As referenced in my comment to Rec. https://github.com/FAIR-Data-EG/Action-Plan/issues/3 particularly the example on @Scholix and in line with @eefkesmit ‘s comment above publishers must be included as components of the FAIR ecosystem.
SSI position:
Data Management Plans should be extended to include other linked research outputs and artefacts and be machine readable / actionable. There should also be greater clarity around other identifiers, including identifiers for people (do ORCIDs currently work when a creator is not directly employed in a research position?), organisations and projects.
I found interesting all comments. Implementation is challenging but it is crucial also when machine and human level must be managed creating Digital Objects.
euroCRIS position:
At both institutional and national levels, CRIS/RIM (research information) systems are being used to complement, and in some cases act as, data repositories. As noted in the response to rec. 3, these systems contain rich information regarding the landscape in which research data is generated and published, though interlinked metadata relating to e.g. projects and publications. Increasingly these systems are being made interoperable with each other and with parallel infrastructure e.g. OpenAire, though the use of the CERIF standard. Our belief is that the FAIRness of the EOSC could be taken to another level should it be complemented by an underlying interoperable research information infrastructure, including elements relevant for finding, accessing, interpreting and reusing data. One first step may be using these systems as an early core of interoperable data registries.
DARIAH-ERIC position: We strongly support the idea of establishing registries cataloguing each component of the FAIR ecosystem to make these services visible and searchable. To fulfil the need for humanities-dedicated repository selector service and help researchers in humanities to identify suitable research data repositories for the deposit of their research data, a prototype model, the Data Deposit Recommendation Service (DDRS) has been developed within the Humanities at Scale project, an offspring of the humanities specific research infrastructure DARIAH.
On the other hand, however, fulfilling the requirement of machine actionable DMPs may not always be feasible in the hybrid disciplinary environment of humanities where automated and manual workflows and practices are still co-present. For the same reason, a fully automated workflow between each component of the ecosystem might be quite challenging.
The realisation of FAIR data relies on, at minimum, the following essential components: policies, DMPs, identifiers, standards and repositories. There need to be registries cataloguing each component of the ecosystem and automated workflows between them.
Registries need to be developed and implemented for all of the FAIR components and in such a way that they know of each other’s existence and interact. Work should begin by enhancing existing registries for policies, standards and repositories to make these comprehensive, and initiate registries for DMPs and identifiers. Stakeholders: Data services; Standards bodies; Global coordination fora.
By default, the FAIR ecosystem as a whole and individual components should work for humans and for machines.

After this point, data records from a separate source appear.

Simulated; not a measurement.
{"formula": "Zn2In2Bi", "space_group": "P4/mbm", "property": "electric field gradients and quadrupole couplings", "method": {"name": "r²SCAN", "program": "dft", "known_error": "In our tests on 74 crystals, 83 quadrupole couplings of various elements lay typically 10% from the measured ones, and within 25% four times in five, though small ones can be far off."}, "notes": ["The gradients are for atoms at rest. Vzz is the tensor's principal value of largest size. A coupling is the size of eQVzz/h, for the isotope's tabulated quadrupole moment Q (Stone, IAEA, INDC(NDS)-0833, 2021, and for Bi arXiv:2503.19488). The gradients are calculated with harder PAW data than usual, which can change the gradients at elements other than Bi by about a tenth.", "Spin–orbit coupling is left out, which can move the gradients at and beside In and Bi. In our tests it moved some heavy elements' by next to nothing, and Bi's in Bi₂Se₃ by over half."], "caution": "Some of these results are doubtful; see the notes after them.", "structure": {"cell": {"a": 7.486, "c": 4.161}, "sites": [["Zn", "4g", 0.1186, 0.6186, 0], ["In", "4h", 0.3219, 0.8219, 0.5], ["Bi", "2a", 0, 0, 0]], "relaxed_in": "r²SCAN", "starting_structure": "a calculated one from the Alexandria database"}, "values": {"sites": {"Zn": {"Vzz_1e21_V_per_m2": -2.86, "asymmetry": 0.27, "isotope": "67Zn", "quadrupole_coupling_size_MHz": 8.45, "highest_NQR_line_MHz": 2.5}, "In": {"Vzz_1e21_V_per_m2": 7.39, "asymmetry": 0.31, "isotope": "115In", "quadrupole_coupling_size_MHz": 138, "highest_NQR_line_MHz": 22.8}, "Bi": {"Vzz_1e21_V_per_m2": -20.5, "asymmetry": 0.0, "Vzz_axis": "along c", "isotope": "209Bi", "quadrupole_coupling_size_MHz": 210, "highest_NQR_line_MHz": 34.9}}}, "ground_state": {"method": "r²SCAN", "program": "dft", "energy_above_hull_meV_per_atom": 161, "magnetic_order": "none"}, "notes_on_the_results": {"notes": ["By Löwdin's projections, Bi's p orbital along the axis of Vzz holds 1.09 electrons, and the two across it 1.13 each on average. These counts move charge from anions to cations, so they compare only between sites with like neighbours, and to about 0.03 electron. In our tests an imbalance of under 0.2 electron followed the gradient poorly.", "At Zn and In, a coarser mesh of k-points may change the gradient by up to a quarter, or by 0.04 × 10²¹ V/m² where it is small."]}, "run_times": {"this_property": ["r²SCAN single point with electric field gradients (10 atoms, 1,664 k-points, 800 eV cutoff): 28 s on 16 vCPUs (AMD EPYC).", "r²SCAN single point with electric field gradients (10 atoms, 784 k-points, 800 eV cutoff): 63 s on 4 vCPUs (AMD EPYC).", "r²SCAN single point (10 atoms, 384 k-points): 19 s on 4 vCPUs (AMD EPYC).", "Together these used 13 vCPU-minutes."]}}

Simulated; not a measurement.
{"formula": "Ba2GeP2", "space_group": "P2_1/c", "property": "band gap under pressure", "method": {"name": "r²SCAN+rVV10, from cells of slightly less and more volume with the shape and atoms relaxed, at 0 K", "program": "dft", "known_error": "In our tests of r²SCAN on nine mostly stiff crystals without moments, the gap's dE/d ln V was on average 1.0 eV from the measured one and its dE/dP 7 meV per GPa, though a soft crystal's error per GPa can be many times that."}, "caution": "Some of these results are doubtful; see the notes after them.", "values": {"gap_slope_with_pressure_meV_per_GPa": -8.5, "gap_slope_with_log_volume_eV": 0.36, "least_direct_gap_slope_with_log_volume_eV": 0.44, "hydrostatic_bulk_modulus_GPa": 41.9}, "structure": {"cell": {"a": 8.561, "b": 9.536, "c": 7.493, "beta": 105.97}, "sites": [["Ba", "4e", 0.0077, 0.1427, 0.2611], ["Ba", "4e", 0.4805, 0.6628, 0.0993], ["Ge", "4e", 0.357, 0.0296, 0.9737], ["P", "4e", 0.2369, 0.5988, 0.6582], ["P", "4e", 0.2446, 0.096, 0.6726]], "relaxed_in": "r²SCAN+rVV10", "starting_structure": "a calculated one from the Materials Project"}, "ground_state": {"method": "r²SCAN+rVV10", "program": "dft", "energy_above_hull_meV_per_atom": 0, "band_gap_eV": 0.66, "magnetic_order": "none"}, "notes_on_the_results": {"notes": ["With 2% less and more volume (steps of 0.02 in ln V), and the shape and atoms relaxed, the pressure changes by +0.88 and −0.80 GPa, which is a bulk modulus of 41.9 GPa. Each 1% of volume changes a by 0.36%, b by 0.33% and c by 0.34%, and the angles too.", "The r²SCAN+rVV10 gap changes by −8 meV when squeezed and by +7 meV when stretched, so dE/d ln V is 0.36 eV and dE/dP is −8.5 meV per GPa.", "The least direct gap changes by −10 meV when squeezed and by +8 meV when stretched, so its dE/d ln V is 0.44 eV and its dE/dP is −10.6 meV per GPa.", "A slope of under 1 eV in the volume is within the method's error, so even its sign is unsure.", "The remaining notes are on the crystal's structure and ground state.", "At its size, the gap in r²SCAN+rVV10 is typically 20 to 40% too narrow, by our tests, and can be under half the real one."]}, "run_times": {"this_property": ["r²SCAN+rVV10 relaxation in a fixed cell, 7 runs (20 atoms, 72 k-points): from 15 s (1 step) to 37 s (5 steps) on 16 vCPUs, summing to 3.4 min.", "r²SCAN+rVV10 single point with band energies, 3 runs (20 atoms, 40 k-points, bands at 59 k-points): 16 to 19 s each on 16 vCPUs (AMD EPYC), summing to 53 s.", "Together these used 68 vCPU-minutes."]}}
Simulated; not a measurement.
{"formula": "Na2CdSnS4", "space_group": "C2", "property": "relaxed structure and ground state", "method": {"name": "vdW-DF-cx", "program": "VASP 6.6.1", "in_general": "The crystal is relaxed with density functional theory in VASP, a plane-wave PAW code, using vdW-DF-cx, a nonlocal van der Waals functional, with spin. DFT starts from a learned potential's guess (PET-MAD or PET-OMat) where that lies near the starting structure, and from the starting structure too where the guess goes far. A few collinear magnetic orders are tried wherever a moment survives, and the relaxation keeps the starting symmetry unless such an order lowers it. All this is at 0 K, for perfectly ordered crystals, without zero-point energy, spin–orbit coupling or a Hubbard U. VASP gives the energies, forces and stresses, and our own optimiser moves the atoms and the cell, with the stress corrected for the finite cutoff."}, "structure": {"cell": {"a": 8.469, "b": 8.445, "c": 6.709, "beta": 128.79}, "sites": [["Na", "2a", 0, 0, 0], ["Na", "2b", 0, 0.2282, 0.5], ["Cd", "2a", 0, 0.4546, 0], ["Sn", "2b", 0, 0.6777, 0.5], ["S", "4c", 0.2181, 0.5099, 0.4726], ["S", "4c", 0.2206, 0.7752, 0.9348]], "relaxed_in": "vdW-DF-cx", "starting_structure": "a calculated one from the Materials Project", "before_relaxation": {"space_group": "C2", "cell": {"a": 9.004, "b": 10.498, "c": 6.467, "beta": 133.8}, "sites": [["Na", "2a", 0, 0, 0], ["Na", "2b", 0, 0.2537, 0.5], ["Cd", "2a", 0, 0.4873, 0], ["Sn", "2b", 0, 0.7374, 0.5], ["S", "4c", 0.2115, 0.6117, 0.4719], ["S", "4c", 0.2296, 0.8597, 0.9403]]}}, "values": {"volume_Å3_per_atom": 23.38, "density_g_per_cm3": 3.6, "formation_energy_eV_per_atom": -0.806, "band_gap_eV": 1.59, "least_direct_gap_eV": 1.67, "magnetic_order": "none"}, "notes_on_the_results": {"notes": ["Relaxed Na₂CdSnS₄: space group C2, 8 atoms in the primitive cell, 23.38 Å³ per atom, 3.60 g/cm³", "Neighbours: Na1 has 6 S (2 at 2.76, 2 at 2.88 and 2 at 3.15 Å) [NaS₆ octahedron, uneven bonds, angles 80 to 98°]. Na2 has 6 S (2 at 2.93, 2 at 2.98 and 2 at 3.09 Å) [NaS₆ octahedron, angles 79 to 102°]. Cd has 4 S (2 at 2.52 and 2 at 2.61 Å) [CdS₄, with angles of 91, 101, 109 and 159°]. Sn has 4 S at 2.42 Å [SnS₄, with angles of 99, 104, 108 and 140°]. S1 has 1 Sn at 2.42 Å, 1 Cd at 2.52 Å and 3 Na (1 at 2.76, 1 at 2.93 and 1 at 3.09 Å). S2 has 1 Sn at 2.42 Å, 1 Cd at 2.61 Å and 3 Na (1 at 2.88, 1 at 2.98 and 1 at 3.15 Å). The shortest Na–Sn distance is 3.69 Å, Na–Cd 3.84 Å, Cd–Sn 3.85 Å and Na–Na 3.87 Å.", "DFT ends in this structure from a learned potential's guess, which lay near the starting structure.", "Formation energy: −0.806 eV per atom, from bcc Na (space group Im-3m), hcp Cd (space group P6_3/mmc), white Sn (space group I4_1/amd; vdW-DF-cx puts this form 56 meV per atom lower than grey Sn) and orthorhombic S₈ (space group Fddd).", "Magnetism: no moments survive from a start with parallel spins.", "Band gap (vdW-DF-cx): 1.59 eV, indirect, from the zone-boundary point k = (1, 0, −0.5) to Γ. The least direct gap is 1.67 eV, at Γ. Here k is in the reciprocal axes of the conventional cell."]}, "run_times": {"this_calculation": ["VASP, vdW-DF-cx single point, 2 runs (8 atoms): 47 s (3×3×3 k-mesh, spin-polarised, light settings) and 61 s (5×5×5 k-mesh) on 16 vCPUs (AMD EPYC).", "The learned potential PET-OMat, finite-difference Hessian to precondition DFT's relaxation, 2 runs (8 atoms): 12 s each on 4 vCPUs (AMD EPYC).", "VASP, vdW-DF-cx relaxation, 2 runs (8 atoms, 3×3×3 k-mesh): 88 s (3 steps) and 6.2 min (16 steps) on 16 vCPUs.", "VASP, vdW-DF-cx single point with band energies (8 atoms, 60 k-points, bands at 136 k-points): 91 s on 16 vCPUs (Intel Xeon).", "Together these used 3.0 vCPU-hours."]}}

Policies and DMPs should be machine-readable and actionable. Stakeholders: Data services; Global coordination fora; Policymakers.
The infrastructure components that are essential in specific contexts and fields, or for particular parts of research activity, should be clearly defined. Stakeholders: Research communities; Data stewards; Global coordination fora.
Testbeds need to be used to continually evaluate, evolve, and innovate the ecosystem. Stakeholders: Data services; Data stewards.